Exercise prompt -> According to the guestbook script text, which variable is used for later backreferencing of whatever matches inside the parentheses?

In the section of the guestbook script given above, we're using a regular expression match (a conventional match this time, not a substitution-type expression) to untaint the $name variable. Let's pick apart the regular expression so you know what's going on.

Matching regular expressions (as opposed to substitution regular expressions), take the following basic form:

/expression to match/optional modifiers

So, in this case, we're matching the $name variable's contents against the following expression:

^([^<]*)$

Here's an explanation of what each part of the expression is doing:

`^`	The initial caret symbol ^ serves as a "beginning-of-the-string anchor." It doesn't match anything itself, but it means that whatever follows can only match at the very beginning of the string being matched against.
`( )`	The parentheses don't have any effect at all on the matching operation, other than to capture whatever matches inside of them for later backreferencing via the $1 variable.
`[^<]`	The square brackets [ ] allow us to create what is called a "character class." The stuff inside the brackets is a list of characters, any of which can match. Except in this case, there's an initial caret symbol ^ inside the square brackets, and inside the square brackets of a character class an initial caret doesn't serve as a beginning-of-the-string anchor, but instead is a "negation" symbol, meaning that what follows is not a list of characters to be matched, but a list of characters not to be matched. That is, `[^<]` means "match any character whatsoever, except for the < character." It's a bit like the rules of the card game "Fizzbin"; remember that Star Trek episode?

Data segment ->
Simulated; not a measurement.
{"material": "amorphous P₀.₆Si₀.₄O₁.₆₇N₀.₄₂ on Si", "family": "amorphous insulators on silicon, germanium and other cubic channels", "design": {"channel": "Si", "host": "P", "guest": "Si", "share": 0.4, "nitrogen": 0.2}, "what": "one periodic stack of amorphous P₀.₆Si₀.₄O₁.₆₇N₀.₄₂ and Si(001), with two interfaces", "formula": "N20O78P24Si104", "method": "A stack is periodic, with two abrupt interfaces on Si(001), and has no native oxide, interlayer, hydrogen or fixed charge. The insulator has just enough extra anions to take the electrons of the faces' cut bonds. The insulator was melted and quenched between the faces by the learned potential PET-MAD, with every mass set to 25 u, under restraints that keep the channel whole, its back bonds free of anions, the anions apart and the film unpolarised. Then r²SCAN relaxed it for up to about eight steps at one k-point, with the channel's inner planes held, and lined up the two sides by the potentials at their atoms. The insulator's edges are medians over 4 cells of the glass alone, which PET-MAD quenched and r²SCAN relaxed. They are from PBE0 with 1/ε∞ of exact exchange, in one snapshot of PET-MAD's zero-point and 300 K vibrations. The channel's edges are HSE06's at r²SCAN's lattice, with the valence edge raised as spin–orbit coupling raises r²SCAN's. The code is our DFT code, but for the channel's lattice and spin–orbit shift and the glass's ε∞, which are VASP's.", "check_against_measurements": {"summary": "This method failed its check, against internal photoemission from one group on 12 channels and photoemission from seven groups on silicon. Between channels, a change in the insulator's conduction edge over the channel's valence edge was 0.68 eV off (root mean square), where 0.5 was allowed and predicting no change gives 0.70. A change of insulator was 0.69 eV off for electrons, against 0.64, and 0.87 for holes, against 0.92. Without silica, both were about twice as far off as predicting no change. Against internal photoemission, the conduction edges of insulators other than silica lay 0.5 eV too low on silicon, on average, and 0.5 eV too high on germanium. Barriers for holes were 0.7 eV too high on average, and Al₂O₃'s and HfO₂'s on silicon 0.9 to 2.3 eV too high. Nine of the alloy channels weren't compared, SiGe among them. The channel's gap, which the barrier for electrons subtracts, is unchecked, as are the density, the permittivity and the bonds.", "properties": {}}, "caveats": ["The potential feels no long-range field, and it sets where the ions near the interface end up, and so the interface's dipole. Melting eight pairs again in r²SCAN moved their mean barriers by up to 0.7 eV, and the standard errors leave that out.", "A stack has a gap if r²SCAN gives it over 0.3 eV at its one k-point. The others are averaged in, and the mean is unsound if they are the majority.", "By our own rule, a cell is partly crystallised if its cations' strongest Bragg peak is over half a perfect crystal's. Glassy ones have 0.15 to 0.4 of it, and some lie between.", "The hybrid's gaps of these glasses can miss those of real films by about 2 eV either way. Silica's is 9.9 eV against a measured 8.9 (Afanas'ev and Stesmans, 2000)."], "this_stack": {"electron_barrier_ev": 4.803, "hole_barrier_ev": 2.192, "r2scan_gap_at_one_k_point_ev": 0.428}, "mean_of_all_stacks": {"electron_barrier_ev": null, "hole_barrier_ev": null, "percent_with_a_gap": 20.0}, "partly_crystallised": false, "strongest_bragg_peak_of_the_cations": 0.171, "mean_atom_of_the_channel_faces": {"bonds_to_insulator_anions": 2.125, "bonds_to_insulator_cations": 0.0, "bonds_along_the_face": 0.0, "share_with_under_four_bonds": 0.0}, "largest_force_left_ev_angstrom": 0.478, "quench_ps": 13.8, "structure_from_learned_potential": {"lattice_angstrom": [[10.88, 0.0, 0.0], [0.0, 10.88, 0.0], [0.0, 0.0, 34.107]], "sites_fractional": [["Si", 0.9783, 0.981, 0.4038], ["Si", 0.2701, 0.2843, 0.3993], ["Si", 0.0372, 0.517, 0.399], ["Si", 0.2268, 0.7379, 0.3985], ["Si", 0.5277, 0.0263, 0.4027], ["Si", 0.7394, 0.2252, 0.413], ["Si", 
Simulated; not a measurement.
{"formula": "Sr3Pt5In6", "space_group": "Pmmn", "property": "plasma frequency and Fermi velocity", "method": {"name": "r²SCAN", "program": "The DFT code and BoltzTraP2 26.3.1", "known_error": "In our tests on 28 metals, its plasma frequencies missed the measured ones by 13% in the median and were mostly too high, most of all in the magnets Fe and FeSn, at 1.7 and 2.6 times the measured."}, "notes": ["BoltzTraP2 interpolated the bands from 7560 irreducible k-points. The sums over the Fermi surface are at 300 K, without spin–orbit coupling. The plasma frequency is Drude's, unscreened. All electrons are taken to have one mean free path λ, which isn't calculated. Correlations that make electrons heavier are left out."], "structure": {"origin_choice": 2, "cell": {"a": 4.536, "b": 13.822, "c": 10.048}, "sites": [["Sr", "2a", 0.25, 0.25, 0.2279], ["Sr", "4e", 0.25, 0.5519, 0.2516], ["Pt", "2a", 0.25, 0.25, 0.7065], ["Pt", "4e", 0.25, 0.1358, 0.9526], ["Pt", "4e", 0.25, 0.5916, 0.6354], ["In", "2b", 0.25, 0.75, 0.0935], ["In", "2b", 0.25, 0.75, 0.4641], ["In", "4e", 0.25, 0.0961, 0.5168], ["In", "4e", 0.25, 0.5682, 0.9128]], "relaxed_in": "r²SCAN", "starting_structure": "a calculated one from the Alexandria database"}, "values": {"plasma_frequency_eV": 3.7, "rms_fermi_velocity_1e5_m_per_s": 4.84, "resistivity_times_mean_free_path_1e-16_ohm_m2": 18.7, "lowest_plasma_frequency_eV": 2.31, "highest_plasma_frequency_eV": 4.91, "resistivity_times_mean_free_path_along_best_axis_1e-16_ohm_m2": 11.0, "resistivity_times_mean_free_path_along_worst_axis_1e-16_ohm_m2": 46.9}, "ground_state": {"method": "r²SCAN", "program": "dft", "energy_above_hull_meV_per_atom": 28, "magnetic_order": "none"}, "notes_on_the_results": {"notes": ["The plasma frequency is 4.91 eV along a, 3.42 along b and 2.31 along c, with a root mean square of 3.70. On their own k-mesh, these sums have 0.50 states per eV and atom at the Fermi level.", "The resistivity times λ is 11.0 × 10⁻¹⁶ Ω m² along a, 20.6 along b and 46.9 along c, with a harmonic mean of 18.7."]}, "run_times": {"this_property": ["r²SCAN single point with band energies, 30 runs (28 atoms, 72 k-points): from 50 s (bands at 30 k-points) to 7.9 min (bands at 581 k-points) on 16 vCPUs, summing to 1.8 h.", "BoltzTraP2, band interpolation and Boltzmann transport, 6 runs (28 atoms): from 2 s (16 bands, 30 irreducible k-points) to 69 s (16 bands, 2,870 irreducible k-points) on 4 vCPUs (AMD EPYC), summing to 94 s.", "BoltzTraP2, band interpolation and Boltzmann transport (28 atoms, 17 bands, 7,560 irreducible k-points): 4.9 min on 32 vCPUs (AMD EPYC).", "Together these used 32 vCPU-hours."]}}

Response to the task -> The $1 variable.